Hipsters believe that it’s cool to
dress uncool. And how do you do that? One word—vintage. The fashion world
changes so rapidly, that whatever seems to be in style today, will surely be
out of style tomorrow. Initially, this made it super easy for hipsters to
dress. They simply had to go to the nearest thrift store and buy anything that wasn’t
currently in style, but was in style
at some point, like cardigans, and fedoras, and black rimmed glasses, and old
t-shirts (sorry, but I have no clue as to why the skinny jeans became part of their
wardrobe). But then, something happened—the hipsters’ sense of style went
mainstream. Their look of uncool became cool to the masses, forcing them to start
dressing like the very class of people that nobody in the history of the modern
world had ever considered cool—blue collar workers. And that’s where I come
into the story.
I grew up in a blue collar household
and have held blue collar jobs for most of my adult life. My grandfather had a
beard, my father has a beard, and I have a beard. It’s pretty common among blue
collar workers to have a beard. I wear clothes with labels like Carhartt and Wrangler.
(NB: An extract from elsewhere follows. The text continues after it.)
DFT results

PBEsol gives Rb₂GeH₅F (space group I4mm) (lattice fixed to that of Rb₂SiH₅F) an elastic constant C33 of 27.18 GPa, an elastic constant C44 of 9.93 GPa, a Poisson's ratio (Hill average) of 0.296, a longitudinal speed of sound in a polycrystal of 3.146 km/s, a transverse speed of sound in a polycrystal of 1.693 km/s and an elastic Debye temperature of 229.3 K.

I wear flannel shirts and baseball caps and old beat-up footwear, not because I
think it looks cool, but because that’s what you wear when your work blue
collar. And now the hipsters have decided that they want to look like me. They
don’t want to work blue collar jobs; they just want to steal the image of those
of us who work blue collar jobs. And I don’t have a problem with that, other
than the fact that I now appear to be a hipster myself. And it gets worse. I
recently started riding a fixed-gear bicycle. Not because I thought it was
cool, but because I plan on racing in a fixed-gear category at a local cycling
event. And I love Kale.
So I’m a hipster. Big deal. I didn’t
do it on purpose. And it won’t last long anyway. A year from now, blue collar
will be out and something else will be in. I’m hoping it’s a Revolutionary War
look of powdered wigs and tail coats and pantaloons, but I’m not holding my
breath. No matter what it is, I’ll continue wearing what I’ve been wearing my entire
life. And I know that if any hipsters read this blog post, they will most
certainly scoff at it, claiming something absurd, like “only a true hipster would
write a blog about being a hipster.” And I’m ok with that too, because if it’s
true that hipsters don’t even know that they’re hipsters, and refuse to admit that they're hipsters, then I am most definitely
a hipster!
Funny! And I like how you weave so much history into your writing.